U.S. v. Texas: The Latest Chapter in the DAPA Battle
Earlier this year on June 23, 2016, the currently 8-member Supreme Court reached a stalemate in a 4-4 tie vote regarding the legality of President Obama’s and DHS’ DAPA program (Deferred Action for Parents of Citizens and Residents). Unfortunately, this tie resulted in upholding the 5th Circuit’s decision that the program was unconstitutional.
Now, on October 3, 2016, the Supreme Court announced that they will not re-hear the case, which was requested by the Department of Justice (the DOJ represents President Obama and DHS during this type of litigation). This announcement is not a surprise, since one of the Justices that voted against the legality of DAPA would have had to now vote for a re-hearing. Such a vote would have been illogical for a Justice that opposes the program since the 5th opinion remains the law of the land due to the tie vote.

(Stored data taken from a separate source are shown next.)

According to ML-r2SCAN, rhombohedral MgSc$_2$SnO$_6$ (space group R3, No. 146) has a static dielectric constant of 13.7.

At the ML-HSE06 level, triclinic Cs$_5$Ho$_2$Sc$_3$Se$_5$S$_5$ (space group P-1, No. 2) (remark: 4f levels left out) shows an estimated band gap of 2.65 eV.

At the ML-r2SCAN level, paired Mo-on-K and K-on-Mo antisites in tetragonal KSmMo$_2$O$_8$ (space group I-4, No. 82) (charge: 0) shows an energy to exchange two nearby atoms of 6.08 eV.

According to ML-r2SCAN, V3C2H (space group R-3m) has a resistivity at 300 K of 20.9 μΩ cm.

At the ML-r2SCAN level, monoclinic KHgMo$_2$O$_7$ (space group P2/c, No. 13) shows an electron effective mass of 4.6 m_e.

According to ML-r2SCAN, monoclinic Cs$_3$Na$_3$Mg$_4$H$_{14}$ (space group C2/c, No. 15) has an electron effective mass of 0.59 m_e.

At the ML-r2SCAN level, hexagonal InFe$_3$IrPd$_2$Pt (space group P-62m, No. 189) shows an estimated band gap of 0.00 eV.

At the ML-r2SCAN+rVV10 level, amorphous Ge57In10Se25Te8 (remark: a learned potential made the glass) shows a formation energy of -0.05 eV/atom.

At the ML-DD-RSH-CAM level, the point defect $\mathrm{Mg_{Zn}}$ in hexagonal GdZn$_3$As$_3$ (space group P6$_3$/mmc, No. 194) (remark: further charges may be stable) shows a transition level above valence band (0/-1) of 0.86 eV.

According to ML-r2SCAN, orthorhombic Mg$_3$BeB$_5$ (space group Cmcm, No. 63) has a resistivity at 300 K of 9.7 μΩ cm.

According to ML-HSE06, the point defect $\mathrm{N_{O}}$ in cubic zinc gallate (ZnGa$_2$O$_4$) (space group Fd-3m, No. 227) (remark: further charges may be stable) has a transition level above valence band (0/-1) of 2.04 eV.

At the ML-r2SCAN on a learned potential's paths level, migration of the oxygen vacancy in cubic Ra$_2$NbCO$_6$ (space group Pm-3m, No. 221) (path: the easiest) shows a migration barrier of 1.24 eV.

According to ML-r2SCAN, W$_{74}$Ti$_{16}$Hf$_{10}$ metallic glass (remark: a learned potential made the glass; the modulus is about 15% above a fully relaxed glass's) has a Young's modulus of 174 GPa.

At the ML-r2SCAN+rVV10 level, an isolated La solute atom in rhombohedral bismuth (Bi) (space group R-3m, No. 166) shows a heat of solution from its element of -1.31 eV.

According to ML-r2SCAN, orthorhombic Hf$_2$TaTi$_6$Si$_3$N$_{12}$ (space group F222, No. 22) (remark: without LO-TO splitting) has a highest zone-center phonon of 749 cm-1.

At the ML-r2SCAN level, paired Ca-on-Ge and Ge-on-Ca antisites in rhombohedral Ca$_4$GeO$_6$ (space group R-3c, No. 167) (charge: 0) shows an energy to exchange two nearby atoms of 3.58 eV.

| Formula | Theory | Remark | Static dielectric constant |
|---|---|---|---|
| amorphous Sn78Al12In5Zn5 oxide | ML-r2SCAN meta-GGA | a learned potential made the glass | 14 |
| melt-quenched amorphous Sn0.23As0.3Se0.47 | ML-r2SCAN meta-GGA | a learned potential made the glass | 21 |
| melt-quenched amorphous SiZrGeOxNy (Si:Zr:Ge = 51:31:18, O:N = 72:28) | ML-r2SCAN meta-GGA | a learned potential made the glass | 10 |
| melt-quenched amorphous Pb0.82Al0.18O1.09 | ML-r2SCAN meta-GGA | a learned potential made the glass | 18 |
| a-Ta0.82C0.18 (2.525 g/cm3) | ML-r2SCAN meta-GGA | a learned potential made the glass | 17 |
| amorphous Ti39Ta34Ge27 oxide | ML-r2SCAN meta-GGA | a learned potential made the glass | 16 |
| amorphous In59Si26Y15 oxynitride with 50% N | ML-r2SCAN meta-GGA | a learned potential made the glass | 17 |
| melt-quenched amorphous Ta0.8Si0.13Zr0.07O2.4 | ML-r2SCAN meta-GGA | a learned potential made the glass | 16 |
| amorphous Ge62Zr21Y17 oxide | ML-r2SCAN meta-GGA | a learned potential made the glass | 12 |
| melt-quenched amorphous Nb0.39Al0.31Lu0.16Zr0.14O1.96 | ML-r2SCAN meta-GGA | a learned potential made the glass | 17 |
| melt-quenched amorphous In0.07Te0.28Se0.65 | ML-r2SCAN meta-GGA | a learned potential made the glass | 20 |
| melt-quenched amorphous SiTiOxNy (Si:Ti = 78:22, O:N = 80:20) | ML-r2SCAN meta-GGA | a learned potential made the glass | 6.8 |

Neural-network predictions for known or invented materials (not simulated directly):

Task: estimate the ML-r²SCAN result for the Al2GeO5(010) surface (Pmc2_1).
Answer: ionisation energy 8.2 eV

Task: estimate the ML-r²SCAN result for the (11-2) surface of RaSc2O4 (P21/m).
Answer: ionisation energy 4.6 eV

Task: estimate the ML-r2SCAN+rVV10 result for the (110) surface of Be3Ag6Sn2GeS12 (C2).
Answer: ionisation energy 5.9 eV

Task: estimate the ML-r²SCAN result for the Mg3ZnS4(010) surface (Pmn2_1).
Answer: ionisation energy 6.7 eV

Q: What does ML-r²SCAN give for the (100) surface of B2SnO4 (Ama2)?
A: The ionisation energy is 6.1 eV.

Q: What does ML-r²SCAN give for the RbNbB2O6(130) surface (Cmc2_1)?
A: The ionisation energy is 6.2 eV.

Task: estimate the ML-r²SCAN result for the ZnGeSiO5(100) surface (C2/c).
Answer: ionisation energy 7.4 eV

Task: estimate the ML-r²SCAN result for the BaSnPd2O6(001) surface (C2/m).
Answer: ionisation energy 2.4 eV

Surrogate-model predictions for materials that may not exist

According to an ML model of a learned potential, amorphous Ge-Al-Sc-O-N (cation ratio Ge:Al:Sc = 63:34:3, N/(N+O) = 0.37) has a mass per unit volume of 3.71 g/cm3.
At the ML model of a learned potential level, amorphous Ge–Sb–Te–Se (6 at.% Ge, 7 at.% Sb, 78 at.% Te and 9 at.% Se) shows a mass per unit volume of 5.65 g/cm3.
At the ML model of a learned potential level, amorphous SiMgYOx (Si:Mg:Y = 58:23:19) shows a mass per unit volume of 3.03 g/cm3.
According to an ML model of a learned potential, amorphous Si61Al24La15 oxide has a mass per unit volume of 2.98 g/cm3.
At the ML model of a learned potential level, amorphous Ga18As4S78 shows a mass per unit volume of 2.55 g/cm3.
At the ML model of a learned potential level, amorphous Sb17As11Te72 shows a mass per unit volume of 5.92 g/cm3.
According to an ML model of a learned potential, amorphous Al–Sb–Se–S (2 at.% Al, 38 at.% Sb, 52 at.% Se and 8 at.% S) has a mass per unit volume of 5.00 g/cm3.
At the ML model of a learned potential level, amorphous Ga–Si–Se (14 at.% Ga, 25 at.% Si and 61 at.% Se) shows a mass per unit volume of 3.58 g/cm3.
At the ML model of a learned potential level, amorphous Si72Y28 oxynitride with 27% N shows a mass per unit volume of 3.37 g/cm3.
According to an ML model of a learned potential, amorphous gallium yttrium aluminum oxide (Ga0.57Y0.31Al0.12O1.5) has a mass per unit volume of 4.45 g/cm3.
At the ML model of a learned potential level, amorphous S96Al4 oxide shows a mass per unit volume of 2.91 g/cm3.
At the ML model of a learned potential level, amorphous Si39Al36La25 oxide shows a mass per unit volume of 3.62 g/cm3.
Within ML-DFT-r2SCAN, CuKLu2S4 (No. 63) is found to have an ion-clamped dielectric constant of 5.9.
Ca3MnO4 (Pmmm) was studied in ML-r²SCAN+U, where its conduction-band effective mass equals 0.6 mₑ.
Within ML-r²SCAN+U, Ti2Tl2B2W3O18 (C2/c) is found to have a conduction-band effective mass of 2.6 mₑ.
The (110) surface of BiRhS (P213) (from the bulk band edges) was studied in ML-DFT-HSE06, where its valence band maximum below the vacuum level equals 5.1 eV.
Within ML-r²SCAN+U and HSE06, CeH3O6Si3 (No. 160) is found to have a static dielectric constant ε_0 of 6.4.
Within ML-r²SCAN+rVV10, CsSmW2O8 (C2/c) (remark: 4f levels left out) is found to have a predicted VBM–CBM gap of 4.1 eV.
Cu2Ga2Ni9Sc (No. 21) was studied in ML-DFT-r2SCAN, where its incompressibility equals 185 GPa.
the a-SiO2/VSi interface was studied in ML-DFT-r2SCAN (remark: a learned potential made the glass; this method failed a lab check), where its effective work function equals 4.3 eV.
the InxGa1−xAs (x = 0.375)/In0.25Al0.75As0.875Sb0.125 heterojunction, coherently strained to (001)-oriented InP was studied in ML-HSE06 with spin–orbit coupling (remark: this method failed a lab check), where its band offset VBM(first layer) − VBM(second layer) equals 0.2 eV.
Within ML-r²SCAN and r²SCAN+rVV10, In3KS5 (No. 155) is found to have an ion-clamped dielectric constant of 4.7.
BiO6PdSb (No. 149) was studied in ML-DD-r²SCANH, where its predicted VBM–CBM gap equals 2.4 eV.
Within ML-r²SCAN on a learned potential's paths, vacancy-mediated Fe self-diffusion in Fe2GeY (No. 44) (path: the easiest) is found to have a migration barrier of 0.9 eV.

Estimates, from a fitted model

compound | ML-estimated band gap [electron volts]
In0.2Y0.8TaO4, 4.68
KZn2V3O8, 1.45
Al0.45Cd0.3Sb0.7Te0.55, 1.06
Rb2Ga2Hg3Cl14, 4.06
BZnAsS, 2.32
Li2GeSeS6, 2.45
EuY4Zn3O12, 3.24
CdBrCl, 5.03
MgTe6Ru2, 0.36
VNS, 0.97
ErOs4ClO9, 0.76
Tl2SnPbS4, 1.65
Al0.22Ga0.78N, 3.86
Tb1.95Er0.05SnS5, 1.52
TlO, 1.43
EuMn2P1.2Sb0.8, 0.51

Ho2Ge7Mo3 (space group P6/mmm) / ML-r2SCAN meta-GGA (remark: 4f moments left out) / log moment slope with log volume 4.28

Learned estimates of DFT results for known or invented materials:

[ML-DD-RSH-CAM] Li2SrCr2Se5 (No. 13), point defect v_{Se} (remark: further charges may be stable): donor level (1+/0) above E_v = 1.2 eV
[ML-HSE06] TlAgTe (Pnma), Pb on Tl's site (remark: further charges may be stable): donor level (1+/0) above E_v = 1.1 eV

What does this mean for the future of DAPA? More and more litigation, with the next round likely to begin once a 9th Supreme Court Justice is appointed. However, rather than taking the more expedient route and having a full 9-Justice Supreme Court re-consider the U.S. v. Texas decision, a new lawsuit will have to turn the slow wheels of justice, working its way up Federal District and Appellate Courts in order to arrive at the Supreme Court once again.
While this is another setback, it is somewhat minor at this point due to the fact that it was certainly expected. It does remind us again how important this coming presidential election is, since the President alone holds the power to appoint Supreme Court judges (though as we have seen, the Senate can stall this process with their Constitutional “Advice and Consent” power).